» Task to carry out
Reproduce the first line of the material below and each line after it, exactly, through the line containing "Mn8C3N & C2/m, no.", and give nothing more.

» Material provided

Computed values

formula & space group & case & lab value & functional & remark & result \\
\hline
CoB2O4 & C2/c & - & - & MS-B86bl & not the ground state & atomic volume 7.9 Å³ per atom \\
Zr-Au-Ag compound Zr2AuAg & I4/mmm, no. 139 & - & - & PET-OMat-S (machine-learned potential) & - & atomic volume 19.7 Å³ per atom \\
NaO2Cl & C2/c, no. 15 & uniaxial ε_[001] = +1%, ε_⊥ = 0 & - & r2SCAN+D3(BJ) & - & strain-induced change in total energy 0.335 meV atom⁻¹; uniaxial tensile stress (negative in compression) 0.741 GPa \\
Rh-Zn-Al compound Rh2ZnAl & Fm-3m, no. 225 & - & - & rSCAN & - & electronic density of states near the Fermi level (within about 0.2 eV) 0.266 states/eV per atom; average Fermi velocity 8.212 10⁵ m/s \\
Ga7P5Sb2 & R3m, no. 160 & - & - & PET-OMat-S (machine-learned potential) & - & atomic volume 23.3 Å³ per atom \\
Zr2Zn2GaAl & P-6m2 & - & - & PET-OMAD-S (machine-learned potential) & - & modulus of rigidity (Hill average) 76.27 GPa; aggregate Young's modulus Y (VRH) 185.8 GPa; elastic stiffness coefficient c11 216.1 GPa; elastic stiffness coefficient c12 61.62 GPa; elastic stiffness coefficient c13 68.28 GPa; elastic stiffness coefficient c33 165.4 GPa \\
Mn8C3N & C2/m, no. 12 & - & - & GGA-PBEsol & - & bulk modulus B_0 202 GPa \\
tungsten gallium germanide W4GaGe & P4/mmm, no. 123 & - & - & DFT-LDA & doubtful: it includes the strain energy of another functional's geometry & formation energy from the elements 0.18 eV/atom \\
BaInGeH & P3m1, no. 156 & - & - & GGA-PBEsol & - & electron effective mass 0.07 m₀ \\
cesium potassium bromide CsKBr2 & R-3m, no. 166 & - & - & DFT-LDA & - & m_h* (harmonic average over directions) 1.168 m₀ \\
Ca-Ti-Ir compound CaTi2Ir3 & P4/mmm, no. 123 & - & - & LDA (VWN) & - & electronic density of states near the Fermi level (within about 0.4 eV) 0.635 states/eV per atom \\
Zr6CN5 & P4/mmm, no. 123 & - & - & r2SCAN+rVV10 & - & electronic density of states near the Fermi level (within about 0.4 eV) 0.287 states/eV per atom \\
AlN & F-43m & +2% biaxial strain in the (001) plane & unstrained AlN (P63mc): volume 10.43 Å³/atom (diffraction) & optB88-vdW & - & atomic volume 10.9 Å³ per atom \\
Al4As3Sb & Pmm2, no. 25 & - & - & rSCAN & doubtful: it includes the strain energy of another functional's geometry & formation energy from the elements -0.54 eV/atom \\
TaNbO2Br4I2 & Cm & -0.8% uniaxial strain along [001] & - & SevenNet-0+D3(BJ) (machine-learned potential) & without LO-TO splitting & highest Γ-point phonon frequency 334 cm⁻¹ \\
Mg-Rh compound MgRh5 & P-62m, no. 189 & - & - & r²SCAN & - & theoretical density 10.60 g/cc; average distance from each atom to its closest neighbor 2.691 Å; lattice parameter a 4.718 Å; c lattice constant 4.381 Å; mean bond length between the Rh site and its 12 nearest neighbours 2.708 Å \\
Ga3B2As5 & R3m, no. 160 & - & - & TASK & - & theoretical bandgap energy 0.53 eV \\
lithium gallium aluminum selenide Li2GaAlSe4 & I-42m, no. 121 & - & - & HSE & - & atomic volume 23.0 Å³ per atom \\
Ba-Mg-Zn-Al compound BaMgZn2Al2 & P-3m1, no. 164 & - & - & GGA-PBEsol & - & elastic stiffness coefficient c33 79.57 GPa; elastic stiffness coefficient c44 25.68 GPa; direction-averaged Drude plasma frequency 4.193 eV; in-plane Drude plasma frequency 4.389 eV; free-carrier plasma energy in the c direction 3.771 eV; directionally averaged resistivity–mean free path product 17.23 10⁻¹⁶ Ω m² \\
scandium oxysulfide & P-3m1, no. 164 & - & - & GGA-PBEsol & - & directionally averaged long-wavelength refractive index 2.543; birefringence Δn (n_e − n_o) -0.030 \\
BaGa2Sb & P4mm & - & - & SCAN+rVV10 & - & atomic volume 28.9 Å³ per atom \\
GeTiO4 & Cmmm & - & - & r²SCAN & - & Debye temperature from elastic wave velocities 783.0 K \\
Hg6SeTe5 & Pmm2, no. 25 & - & - & r²SCAN & - & theoretical density 7.711 g/cc; average distance from each atom to its closest neighbor 2.791 Å; lattice parameter a 4.604 Å; b-axis length 13.83 Å; c lattice constant 6.494 Å; mean bond length between the Hg site and its 4 nearest neighbours 2.819 Å \\
Ti-Zr compound TiZr4 & R-3m, no. 166 & - & - & HSE & doubtful: it includes the strain energy of another functional's geometry & formation energy from the elements 0.25 eV/atom \\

» Output for this task
Computed values

formula & space group & case & lab value & functional & remark & result \\
\hline
CoB2O4 & C2/c & - & - & MS-B86bl & not the ground state & atomic volume 7.9 Å³ per atom \\
Zr-Au-Ag compound Zr2AuAg & I4/mmm, no. 139 & - & - & PET-OMat-S (machine-learned potential) & - & atomic volume 19.7 Å³ per atom \\
NaO2Cl & C2/c, no. 15 & uniaxial ε_[001] = +1%, ε_⊥ = 0 & - & r2SCAN+D3(BJ) & - & strain-induced change in total energy 0.335 meV atom⁻¹; uniaxial tensile stress (negative in compression) 0.741 GPa \\
Rh-Zn-Al compound Rh2ZnAl & Fm-3m, no. 225 & - & - & rSCAN & - & electronic density of states near the Fermi level (within about 0.2 eV) 0.266 states/eV per atom; average Fermi velocity 8.212 10⁵ m/s \\
Ga7P5Sb2 & R3m, no. 160 & - & - & PET-OMat-S (machine-learned potential) & - & atomic volume 23.3 Å³ per atom \\
Zr2Zn2GaAl & P-6m2 & - & - & PET-OMAD-S (machine-learned potential) & - & modulus of rigidity (Hill average) 76.27 GPa; aggregate Young's modulus Y (VRH) 185.8 GPa; elastic stiffness coefficient c11 216.1 GPa; elastic stiffness coefficient c12 61.62 GPa; elastic stiffness coefficient c13 68.28 GPa; elastic stiffness coefficient c33 165.4 GPa \\
Mn8C3N & C2/m, no. 12 & - & - & GGA-PBEsol & - & bulk modulus B_0 202 GPa \\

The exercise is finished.